The trend toward recentralization of the enterprise data center puts new pressure on data center-based systems management. As more distributed systems are reeled back into the data center, the ante is being raised regarding the performance, availability, recoverability, scalability, and security of the systems, applications, data, and infrastructure.

“There’s a transformation under way, from the physical to the virtual. Organizations are loading up more and diverse workloads and running more virtual workloads. This is changing everything,” says Brad Day, senior analyst at Forrester Research.

Complicating the challenge is the unconventional nature of many of the new workloads coming into the data center. Web 2.0, rich media, Service-Oriented Architecture (SOA), converged networks, cloud computing, mobility, and more change the very notion of enterprise data center management. And the people who come with these systems aren’t likely to be experienced and disciplined data center veterans but a new generation of administrators whose distributed systems are being recentralized.

“The mainframe plays a big role in the new enterprise data center, but it goes beyond the mainframe,” says Peter McCaffrey, IBM’s director of enterprise systems. Driving this change is virtualization. “Through virtualization, you decouple the infrastructure from the application layer,” he explains. This decoupling enables such activities as cloud computing, where users take advantage of services from outside the data center. Although users may love this new world, the data center manager has reason to be nervous.

Another reason to be nervous: Business Service Management (BSM). “Now executives are asking IT operations to be managed in accordance with business priorities. At the IT management level that means breaking down silos, at least in terms of communications and management,” says John McKenny, vice president/worldwide marketing for mainframe service management at BMC Software, Inc.

This is where IBM also sees data center management going. It’s less about managing individual devices, systems, applications, or data. Just keeping systems up and running is no longer enough. Now data center management is about BSM, meeting service commitments, and aligning with strategic goals.

“In the past, managers managed the resources, the devices. But what you really care about is the service. That means you have to align resources with the business service,” says Vince Re, senior vice president/chief architect at CA, Inc. Email, for instance, is a vital business service, a showstopper if it goes down. When that happens, the problem could be anywhere from a browser on a remote desktop to any number of physical and virtual servers and the network links that connect it all.

At a high level, IT alignment with the business is simply good fiscal management. “Now you think: We have to support a business need, what’s the right place to put it in terms of cost or resiliency or performance or security?” adds Ralph Crosby, data management infrastructure architect at BMC. To address issues such as this, BMC is touting its BSM platform built around the BMC Atrium product.
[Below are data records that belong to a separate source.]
Relaxed structures: Cu2TeSe

Films of Cu2TeSe with (11-20) faces were cut to different thicknesses. Each has the bulk's composition, and bare surfaces. The in-plane lattice was held at the bulk's, and all atoms relaxed.

The (11-20) surface of Cu2TeSe (P-6m2), 4.1 Å film, relaxed in PBE:
8
Lattice="7.0182 0 0 0 5.3634 0 0 0 15.0262" pbc="T T F"
Te 1.754 2.682 6.122
Se 5.264 0 6.43
Cu 0 1.325 7.514
Cu 3.509 1.325 7.513
Cu 0 4.038 7.514
Cu 3.509 4.038 7.513
Se 1.755 0 8.596
Te 5.263 2.682 8.904

The (11-20) surface of Cu2TeSe (P-6m2), 6.1 Å film, relaxed in PBE:
12
Lattice="7.0182 0 0 0 5.3634 0 0 0 17.0524" pbc="T T F"
Te 1.382 2.682 6.219
Se 5.408 0 6.46
Cu 3.471 1.326 6.783
Cu 3.471 4.038 6.783
Se 2.179 0 8.526
Cu 0.258 1.428 8.526
Te 4.932 2.682 8.526
Cu 0.258 3.936 8.526
Cu 3.471 1.326 10.269
Cu 3.471 4.038 10.269
Se 5.408 0 10.593
Te 1.382 2.682 10.833

The (11-20) surface of Cu2TeSe (P-6m2), 8.1 Å film, relaxed in PBE:
16
Lattice="7.0182 0 0 0 5.3634 0 0 0 19.0786" pbc="T T F"
Te 1.755 2.682 5.744
Se 5.264 0 6.196
Cu 0.04 1.334 7.172
Cu 3.469 1.334 7.172
Cu 0.04 4.029 7.172
Cu 3.469 4.029 7.172
Se 1.755 0 8.433
Te 5.264 2.682 8.582
Te 1.755 2.682 10.497
Se 5.264 0 10.646
Cu 3.549 1.334 11.907
Cu 6.978 1.334 11.907
Cu 3.549 4.029 11.907
Cu 6.978 4.029 11.907
Se 1.755 0 12.883
Te 5.264 2.682 13.335

The (11-20) surface of Cu2TeSe (P-6m2), 10.1 Å film, relaxed in PBE:
20
Lattice="7.0182 0 0 0 5.3634 0 0 0 21.1048" pbc="T T F"
Te 1.725 2.682 5.731
Se 5.301 0 6.184
Cu 3.455 1.314 7.091
Cu 3.455 4.049 7.091
Cu 0.071 1.318 7.189
Cu 0.071 4.045 7.189
Se 1.827 0 8.479
Te 5.185 2.682 8.538
Se 5.45 0 10.552
Cu 3.55 1.35 10.552
Te 1.414 2.682 10.552
Cu 3.55 4.013 10.552
Se 1.827 0 12.626
Te 5.185 2.682 12.567
Cu 0.071 1.318 13.916
Cu 0.071 4.045 13.916
Cu 3.455 1.314 14.014
Cu 3.455 4.049 14.014
Se 5.301 0 14.921
Te 1.725 2.682 15.374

This means managers will have to rethink their approaches to management. To resolve a problem such as the failure of the email service, they will have to think about managing across traditional IT silos (application, network, storage), often analyzing systems data in real-time with business objectives in mind. They also will need to bolster their management tools with new offerings from IBM, CA, BMC, and others. The bright spot in all this, says McCaffrey: “It’s easier to do this in a centralized environment.”